Seoul National University
The last excursion in Seoul was the visit to the Seoul National University (SNU) on Tuesday the 18th of October. After the lunch at the Gwanak Main Campus, we were welcomed by Professor Young-Oh Kim, Doctor Gi Joo Kim, two PhD-candidates and a master student of the Research Group for Climate Change Adaptation in Water Resources (CCCAWR) from the Department of Civil and Environmental Engineering. During the excursion, we learnt about the SNU in general and the ongoing research the research group is involved in.

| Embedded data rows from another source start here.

Simulation summary

Task: estimate the HSE06 ΔSCF on r2SCAN+rVV10 geometries result for an O atom (bonded to C, and to Ga of the surface) of intact adsorbed CO2 on non-crystalline InGaZnO4 carrying 6.9 OH per nm² of surface (adsorption density 0.86 nm⁻²) (remark: not checked against measurements; one small patch, and a learned potential made the glass; the surface is metastable, as it has a lower form; at best metastable, as a reacted form is lower; a bond of the surface opens).
Answer: chemical shift ΔEb of the oxygen 1s binding energy relative to oxygen bonded to carbon in CO2 vapour -4.65 eV

Task: estimate the PBEsol ΔSCF on HSE06 geometries result for an O atom (bonded to 3 Hf at 2.03 to 2.29 Å; 2.2 Å into the amorphous HfO2 from the interface) in a stack of HfO2 film on the In-terminated InP(001) substrate (remark: atoms' shifts narrowly missed their lab check; one small model of the interface).
Answer: O 1s chemical shift from the average binding energy in the bulk-like region of the amorphous HfO2 -0.17 eV, initial-state component of the oxygen 1s chemical shift from the mean peak position inside the amorphous HfO2 -0.06 eV and core-hole screening contribution to the O 1s shift with respect to the average line in the interior of the amorphous HfO2 -0.11 eV

Task: estimate the PBEsol ΔSCF on HSE06 geometries result for an O atom (bonded to 1 Zn at 1.94 Å, 1 Hf at 2.09 Å and 1 In at 2.22 Å; 1.5 Å into the amorphous In3GaZn2O8 from the interface) in a stack of amorphous In3GaZn2O8 with an amorphous HfO2 overlayer (remark: atoms' shifts narrowly missed their lab check; one small model of the interface).
Answer: O 1s chemical shift from the average binding energy in the bulk-like region of the amorphous In3GaZn2O8 -0.51 eV, initial-state component of the oxygen 1s chemical shift from the mean peak position inside the amorphous In3GaZn2O8 -0.43 eV and core-hole screening contribution to the O 1s shift with respect to the average line in the interior of the amorphous In3GaZn2O8 -0.08 eV

Task: estimate the PBEsol ΔSCF on r2SCAN geometries result for an O atom (bonded to 3 Hf at 2.04 to 2.13 Å; 2.6 Å from the defect's centre; 4.3 Å into the monoclinic HfO2(010) from the electrode's outer plane) at F on O's site (2.1 Å into the monoclinic HfO2(010) from the electrode's outer plane) in a stack of monoclinic HfO2(010) between TiN(001) electrodes (remark: atoms' shifts narrowly missed their lab check; one small model of the interface; the stack has a lower, rebuilt form; includes a wider rearrangement of the stack; atoms move off their sites).
Answer: O 1s chemical shift relative to the same atom in the absence of the defect 1.18 eV, initial-state contribution to the O 1s core-level shift relative to the same atom without the defect 1.12 eV and final-state component of the O 1s CLS vs. the same atom in the defect-free cell 0.06 eV

Task: estimate the r2SCAN ΔSCF on HSE06 geometries result for an O atom (bonded to 1 Si at 1.65 Å and 2 Hf at 2.11 to 2.37 Å; 1.6 Å from the defect's centre; 0.1 Å into the amorphous SiO2 from the interface) at an O vacancy with added 2 H (charge +2; 0.1 Å into the monoclinic HfO2 from the interface) in a stack of m-HfO2(001) on a-SiO2 (remark: atoms' shifts narrowly missed their lab check; one small model of the interface; includes this model's interface dipole).
Answer: shift in the oxygen 1s binding energy from its average in the interior of the monoclinic HfO2 in the structure without the defect 1.87 eV

Q: What does LAK ΔSCF on r2SCAN geometries give for an added O atom (bonded to 5 W at 1.96 to 2.32 Å; 3.5 Å into the electrode from the electrode's outer plane) at interstitial O (3.5 Å into the electrode from the electrode's outer plane) in a stack of W(110)/m-HfO2(010)/W(110) stack with 5.6 extra O atoms per nm² (remark: atoms' shifts narrowly missed their lab check; one small model of the interface; the shift's zero is unsure by a few tenths of an eV; includes this model's interface dipole)?
A: The O 1s BE shift (zero at the mean line of defect-free monoclinic HfO2(010), 3–5.5 Å from the metal) is 1.00 eV.

Task: estimate the HSE06 ΔSCF on r2SCAN geometries result for an O atom (neighbours Zn at 2.02 Å (which has 4 O), Zn at 2.04 Å (4 O), In at 2.18 Å (5 O), In at 2.21 Å (6 O)) in amorphous oxide with a metal composition of In:Ga:Zn = 5:1:3 (pristine structure from quench run 3) (remark: not checked against measurements; a learned potential made the glass).
Answer: O 1s binding energy relative to the average for oxygen in the defect-free film 0.19 eV

Q: What does HSE06 ΔSCF on r2SCAN geometries give for Y on Zr's site next to interstitial H in HfZrO4 (space group Pc) (polar orthorhombic phase, Hf and Zr in alternate (001) planes, charge 0, atom: O with 1 H at 0.98 Å, 2 Hf at 2.14 to 2.22 Å and 1 Y at 2.41 Å, 1.0 Å from the defect) (remark: such values missed their lab check)?
A: The ΔEB(O 1s) relative to the same site in the perfect lattice is 2.38 eV and the ΔEB(O 1s) relative to the perfect-crystal O site average is 2.14 eV.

First of all, Professor Young-Oh Kim gave a general introduction to the SNU. This first national university in South Korea, founded in 1946, consists of 16 colleges, 13 graduate schools and 121 research institutes. It is considered to be the most prestigious public university of South Korea, with approximately 28,000 students (57% undergraduate, 43% graduate) and 5410 staff-members. The SNU is ambitious, as it strives to be ‘A Community of Knowledge, Leading the Future’, which connects well to the findings in the macro studies ‘Technological’ and ‘Social’. The percentage of international students is rather low (8%), contrary to 33% at the University of Twente. Most courses are provided in Korean only, but the level of English is relatively high, as a lot of students and staff-members go to the United States during their studies, of which Professor Young-Oh Kim and Doctor Gi Joo Kim are an example.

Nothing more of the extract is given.